We bundle NCCL with jaxlib, so that's why you see 2.7.3.

I guess there are two things we should do here: a) we should fail more gracefully on NCCL OOM. b) we should perhaps lower the default memory fraction.

hawkinsp avatar Nov 21 '20 16:11 hawkinsp

@hawkinsp the graceful failure / better reporting would definitely save some time arriving at a solution, without the NCCL logging on INFO, the 'unhandled system error' wasn't much to go on.

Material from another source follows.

-10.177], [-4.56, -3.944, -10.177], [-3.106, -2.785, -10.09], [-0.061, -2.784, -10.062], [-4.527, -5.786, -9.588], [-1.504, -5.748, -9.547], [-3.035, -1.504, -8.788], [-0.004, -1.419, -8.737], [-0.032, -5.504, -8.14], [-3.019, -5.51, -8.12], [-1.502, -1.259, -7.415], [-4.578, -1.256, -7.412], [-4.563, -3.203, -7.158], [-1.512, -3.194, -7.148], [-3.035, -4.18, -6.821], [-0.002, -4.195, -6.82], [-0.003, -0.884, -6.229], [-3.039, -0.927, -6.257], [-3.037, -4.615, -5.03], [-0.001, -4.622, -5.028], [0.0, -1.377, -4.484], [-3.038, -1.377, -4.484], [-4.557, -2.371, -4.196], [-1.519, -2.371, -4.196], [-4.557, -4.28, -3.866], [-1.519, -4.28, -3.866], [0.0, -0.043, -3.178], [-3.038, -0.043, -3.178], [-3.038, -4.115, -2.462], [0.0, -4.115, -2.462], [-3.038, -6.005, -1.775], [0.0, -6.005, -1.775], [-4.557, -1.787, -1.445], [-1.519, -1.787, -1.445], [-3.038, -2.78, -1.156], [0.0, -2.78, -1.156], [-4.557, -5.652, -0.616], [-1.519, -5.652, -0.616], [-3.038, -3.248, 0.616], [0.0, -3.248, 0.616], [-4.557, -6.119, 1.156], [-1.519, -6.119, 1.156], [-4.557, -0.985, 1.445], [-1.519, -0.985, 1.445], [-4.557, -2.894, 1.775], [-1.519, -2.894, 1.775], [-4.557, -4.785, 2.462], [-1.519, -4.785, 2.462], [-3.038, -2.729, 3.178], [0.0, -2.729, 3.178], [-3.038, -4.619, 3.866], [0.0, -4.619, 3.866], [-4.557, -0.401, 4.196], [-1.519, -0.401, 4.196], [-3.038, -1.394, 4.484], [0.0, -1.394, 4.484], [-4.557, -4.278, 5.036], [-1.52, -4.273, 5.033], [-3.04, -1.862, 6.253], [-0.001, -1.862, 6.254], [-1.52, -4.714, 6.817], [-4.559, -4.724, 6.821], [-0.005, -5.726, 7.117], [-3.037, -5.719, 7.142], [-4.562, -1.525, 7.4], [-1.52, -1.524, 7.403], [-4.561, -3.382, 8.12], [-1.52, -3.38, 8.124], [-0.002, -1.317, 8.819], [-3.049, -1.34, 8.808], [-0.007, -3.18, 9.574], [-3.067, -3.168, 9.606], [-0.001, -5.098, 9.885], [-3.039, -5.068, 9.958], [-3.04, 0.014, 10.032], [-6.076, 0.012, 10.096], [-1.508, -2.911, 10.76], [-4.606, -2.918, 10.764], [-3.06, -0.333, 11.84], [0.014, -0.364, 11.906], [-1.627, -4.402, 12.298], [-1.571, -1.604, 12.373], [-4.555, -4.48, 12.55], [-4.504, -1.652, 12.41], [-3.086, -3.128, 12.963], [-0.187, -3.555, 14.31], [-2.77, -2.843, 14.945], [-1.613, -5.794, 15.384], [-5.482, -1.636, 15.88], [-4.743, -4.891, 16.057], [-0.948, -3.797, 17.735], [-1.65, -0.764, 17.821], [-3.872, -3.015, 18.267], [-3.06, -6.084, 18.283], [0.759, -5.044, 20.138], [0.03, -1.922, 20.162], [-2.246, -4.381, 20.682], [-2.804, -1.184, 20.663]]}}, {"contact_face": "(10-11)", "contact_strains_percent": [4.9, -4.5], "area_angstrom2": 37.2, "formula": "Ga32Mg23O55", "electron_barrier_eV": -0.11, "hole_barrier_eV": 4.3, "interface_energy_J_per_m2": -4.83, "rough_electron_barriers_at_the_semiconductors_upper_and_lower_faces_from_the_field_in_its_middle_eV": [-0.22, -0.01], "k_mesh": [4, 4, 1], "largest_force_eV_per_angstrom": 0.074, "relaxation_settled": true, "thickest_mixed_layer_angstrom": 1.3, "contact_atoms": 23, "contact_atoms_over_3.6_angstrom_from_the_semiconductors": 10, "structure_from_the_learned_potential": {"lattice_angstrom": [[-6.077, 0.0, 0.0], [1.519, -6.128, 0.0], [-0.013, -1.041, 36.87]], "species": ["Mg", "Mg", "Mg", "Mg", "O", "Mg", "Mg", "Mg", "Mg", "O", "O", "O", "O", "Ga", "Ga", "O", "O", "Ga", "Ga", "O", "O", "O", "O", "Ga", "Ga", "O", "O", "Ga", "Ga", "O", "O", "O", "O", "Ga", "Ga", "O", "O", "Ga", "Ga", "O", "O", "O", "O", "Ga", "Ga", "O", "O", "Ga", "Ga", "O", "O", "O", "O", "Ga", "Ga", "O", "O", "Ga", "Ga", "O", "O", "O", "O", "Ga", "Ga", "O", "O", "Ga", "Ga", "O", "O", "O", "O", "Ga", "Ga", "O", "O", "Ga", "Ga", "O", "O", "O", "O", "Ga", "Ga", "O", "Ga", "O", "Ga", "O", "O", "O", "O", "Mg", "Mg", "Mg", "Mg", "O", "O", "Mg", "Mg", "Mg", "Mg", "Mg", "Mg", "Mg", "Mg", "Mg", "Mg", "Mg"], "cartesian_positions_angstrom": [[-4.521, -2.881, -15.144], [-1.492, -3.002, -14.988], [-0.002, -0.04, -14.735], [-1.519, -6.055, -14.719], [-1.518, -4.409, -13.564], [-3.056, -4.407, -12.412], [0.023, -4.412, -12.416], [-4.568, -1.346, -12.256], [-1.51, -1.33, -12.216], [-3.04, -2.468, -11.746], [0.001, -2.48, -11.744], [-3.035, -5.934, -10.925], [-0.009, -5.925, -10.916], [-3.039, -2.864, -9.94], [-0.0, -2.872, -9.936], [-4.556, -3.876, -9.888], [-1.522, -3.871, -9.872], [-4.558, -5.752, -9.61], [-1.525, -5.75, -9.604], [-0.001, -1.422, -8.854], [-3.04, -1.422, -8.847], [-3.039, -5.528, -8.178], [0.001, -5.528, -8.178], [-1.519, -1.237, -7.378], [-4.557, -1.238, -7.378], [-4.558, -3.179, -7.206], [-1.519, -3.178, -7.2], [-3.039, -4.188, -6.828], [-0.0, -4.189, -6.827], [0.0, -0.901, -6.27], [-3.039, -0.899, -6.269], [-3.039, -4.637, -5.068], [-0.0, -4.637, -5.068], [0.0, -1.377, -4.484], [-3.038, -1.377, -4.484], [-4.557, -2.371, -4.196], [-1.519, -2.371, -4.196], [-4.557, -4.28, -3.866], [-1.519, -4.28, -3.866], [0.0, -0.043, -3.178], [-3.038, -0.043, -3.178], [-3.038, -4.115, -2.462], [0.0, -4.115, -2.462], [-3.038, -6.005, -1.775], [0.0, -6.005, -1.775], [-4.557, -1.787, -1.445], [-1.519, -1.787, -1.445], [-3.038, -2.78, -1.156], [0.0, -2.78, -1.156], [-4.557, -5.652, -0.616], [-1.519, -5.652, -0.616], [-3.038, -3.248, 0.616], [0.0, -3.248, 0.616], [-4.557, -6.119, 1.156], [-1.519, -6.119, 1.156], [-4.557, -0.985, 1.445], [-1.519, -0.985, 1.445], [-4.557, -2.894, 1.775], [-1.519, -2.894, 1.775], [-4.557, -4.785, 2.462], [-1.519, -4.785, 2.462], [-3.038, -2.729, 3.178], [0.0, -2.729, 3.178], [-3.038, -4.619, 3.866], [0.0, -4.619, 3.866], [-4.557, -0.401, 4.196], [-1.519, -0.401, 4.196], [-3.038, -1.394, 4.484], [0.0, -1.394, 4.484], [-4.556, -4.264, 5.07], [-1.52, -4.261, 5.068], [-3.039, -1.852, 6.28], [-0.0, -1.86, 6.273], [-4.554, -4.714, 6.826], [-1.518, -4.71, 6.823], [-0.0, -5.703, 7.225], [-3.034, -5.703, 7.238], [-4.56, -1.513, 7.382], [-1.518, -1.511, 7.383], [-4.551, -3.377, 8.171], [-1.524, -3.376, 8.171], [0.003, -1.326, 8.819], [-3.039, -1.326, 8.858], [0.006, -3.159, 9.562], [-3.04, -3.145, 9.592], [0.01, -5.057, 9.996], [-1.524, -6.074, 10.029], [-3.048, -5.028, 10.034], [-4.553, -6.114, 10.03], [-4.602, -2.889, 10.828], [-1.469, -2.91, 10.821], [-3.055, -0.312, 11.865], [0.022, -0.355, 11.848], [-1.53, -4.413, 12.292], [-4.515, -4.419, 12.244], [-1.569, -1.554, 12.303], [-4.507, -1.541, 12.371], [-3.035, -3.348, 13.02], [0.031, -4.331, 13.457], [0.15, -5.818, 14.778], [-0.025, -2.853, 14.854], [-3.018, -2.935, 14.915], [-4.545, -0.629, 16.113], [-1.565, -1.252, 17.165], [-4.536, -4.263, 17.247], [-1.454, -4.377, 17.248], [0.035, -2.558, 19.399], [-2.993, -2.61, 19.447], [0.032, -5.773, 19.718], [-3.006, -5.893, 19.52]]}, "structure_relaxed_in_r2scan": {"lattice_angstrom": [[-6.077, 0.0, 0.0], [1.519, -6.128, 0.0], [0.031, -0.95, 37.133]], "species": ["Mg", "Mg", "Mg", "Mg", "O", "Mg", "Mg", "Mg", "Mg", "O", "O", "O", "O", "Ga", "Ga", "O", "O", "Ga", "Ga", "O", "O", "O", "O", "Ga", "Ga", "O", "O", "Ga", "Ga", "O", "O", "O", "O", "Ga", "Ga", "O", "O", "Ga", "Ga", "O", "O", "O", "O", "Ga", "Ga", "O", "O", "Ga", "Ga", "O", "O", "O", "O", "Ga", "Ga", "O", "O", "Ga", "Ga", "O", "O", "O", "O", "Ga", "Ga", "O", "O", "Ga", "Ga", "O", "O", "O", "O", "Ga", "Ga", "O", "O", "Ga", "Ga", "O", "O", "O", "O", "Ga", "Ga", "O", "Ga", "O", "Ga", "O", "O", "O", "O", "Mg", "Mg", "Mg", "Mg", "O", "O", "Mg", "Mg", "Mg", "Mg", "Mg", "Mg", "Mg", "Mg", "Mg", "Mg", "Mg"], "cartesian_positions_angstrom": [[-4.531, -2.902, -15.232], [-1.522, -3.027, -15.144], [-0.004, -0.019, -14.766], [-1.481, -6.042, -14.763], [-1.521, -4.345, -13.634], [-3.089, -4.356, -12.531], [0.059, -4.368, -12.544], [-4.564, -1.327, -12.326], [-1.506, -1.297, -12.294], [-3.031, -2.442, -11.727], [-0.002, -2.46, -11.734], [-3.023, -5.945, -10.874], [-0.008, -5.934, -10.862], [-3.035, -2.858, -9.955], [0.0, -2.868, -9.958], [-4.552, -3.859, -9.805], [-1.52, -3.857, -9.793], [-4.551, -5.754, -9.639], [-1.519, -5.751, -9.625], [0.003, -1.429, -8.825], [-3.038, -1.43, -8.812], [-3.039, -5.532, -8.137], [0.002, -5.532, -8.134], [-1.518, -1.231, -7.387], [-4.557, -1.232, -7.387], [-4.557, -3.167, -7.117], [-1.518, -3.166, -7.112], [-3.038, -4.189, -6.826], [0.0, -4.19, -6.824], [0.001, -0.897, -6.249], [-3.038, -0.895, -6.248], [-3.038, -4.626, -5.037], [0.0, -4.626, -5.036], [0.0, -1.377, -4.484], [-3.038, -1.377, -4.484], [-4.557, -2.371, -4.196], [-1.519, -2.371, -4.196], [-4.557, -4.28, -3.866], [-1.519, -4.28, -3.866], [0.0, -0.043, -3.178], [-3.038, -0.043, -3.178], [-3.038, -4.115, -2.462], [0.0, -4.115, -2.462], [-3.038, -6.005, -1.775], [0.0, -6.005, -1.775], [-4.557, -1.787, -1.445], [-1.519, -1.787, -1.445], [-3.038, -2.78, -1.156], [0.0, -2.78, -1.156], [-4.557, -5.652, -0.616], [-1.519, -5.652, -0.616], [-3.038, -3.248, 0.616], [0.0, -3.248, 0.616], [-4.557, -6.119, 1.156], [-1.519, -6.119, 1.156], [-4.557, -0.985, 1.445], [-1.519, -0.985, 1.445], [-4.557, -2.894, 1.775], [-1.519, -2.894, 1.775], [-4.557, -4.785, 2.462], [-1.519, -4.785, 2.462], [-3.038, -2.729, 3.178], [0.0, -2.729, 3.178], [-3.038, -4.619, 3.866], [0.0, -4.619, 3.866], [-4.557, -0.401, 4.196], [-1.519, -0.401, 4.196], [-3.038, -1.394, 4.484], [0.0, -1.394, 4.484], [-4.556, -4.278, 5.039], [-1.52, -4.277, 5.039], [-3.038, -1.87, 6.255], [-0.0, -1.876, 6.248], [-4.556, -4.724, 6.82], [-1.519, -4.72, 6.82], [-0.002, -5.73, 7.139], [-3.036, -5.73, 7.146], [-4.558, -1.538, 7.386], [-1.517, -1.535, 7.388], [-4.554, -3.385, 8.132], [-1.519, -3.383, 8.136], [0.003, -1.34, 8.791], [-3.039, -1.346, 8.828], [0.002, -3.176, 9.567], [-3.04, -3.158, 9.617], [0.008, -5.08, 9.901], [-1.52, -6.088, 10.02], [-3.035, -5.051, 9.912], [-4.545, -6.111, 10.008], [-4.601, -2.932, 10.802], [-1.476, -2.932, 10.805], [-3.058, -0.328, 11.83], [0.041, -0.357, 11.804], [-1.548, -4.44, 12.372], [-4.534, -4.469, 12.322], [-1.544, -1.551, 12.326], [-4.506, -1.584, 12.379], [-3.066, -3.358, 13.009], [0.019, -4.402, 13.512], [0.026, -5.86, 14.872], [-0.038, -2.817, 14.844], [-3.002, -2.896, 14.922], [-4.568, -0.689, 16.479], [-1.561, -1.158, 17.364], [-4.541, -4.222, 17.403], [-1.466, -4.312, 17.368], [0.024, -2.491, 19.499], [-3.005, -2.558, 19.531], [0.068, -5.687, 19.85], [-2.931, -5.855, 19.615]]}}], "notes_on_the_results": {"notes": ["in cells 1, 2 and 3 one or more of the contact's atoms have at least four O neighbours, as in their oxide, which the mixed layer's thickness can miss; the barrier is that of this reacted interface", "in cells 1, 2 and 3 the two interfaces together hold much more O than the semiconductor's formula gives, as the search could add and remove atoms; a real contact with less O to draw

Othwerise I guess it's a matter of tuning default fractions. Maybe it should vary with total GPU memory, is there any other variable that specifies a min free instead of a fraction? The default fraction was fine with larger memory cards.

rwightman avatar Nov 21 '20 19:11 rwightman

@hawkinsp An update on this one. I rebuilt my containers with yesterday's jax/jaxlib master (rest of environment the same) after #5096 was resolved for me. The 2x2080Ti setup worked out of the box without requiring any mem fraction fiddling.

rwightman avatar Dec 11 '20 18:12 rwightman

@rwightman can we consider this resolved?

sudhakarsingh27 avatar Aug 12 '22 19:08 sudhakarsingh27

@sudhakarsingh27 yup

rwightman avatar Aug 12 '22 19:08 rwightman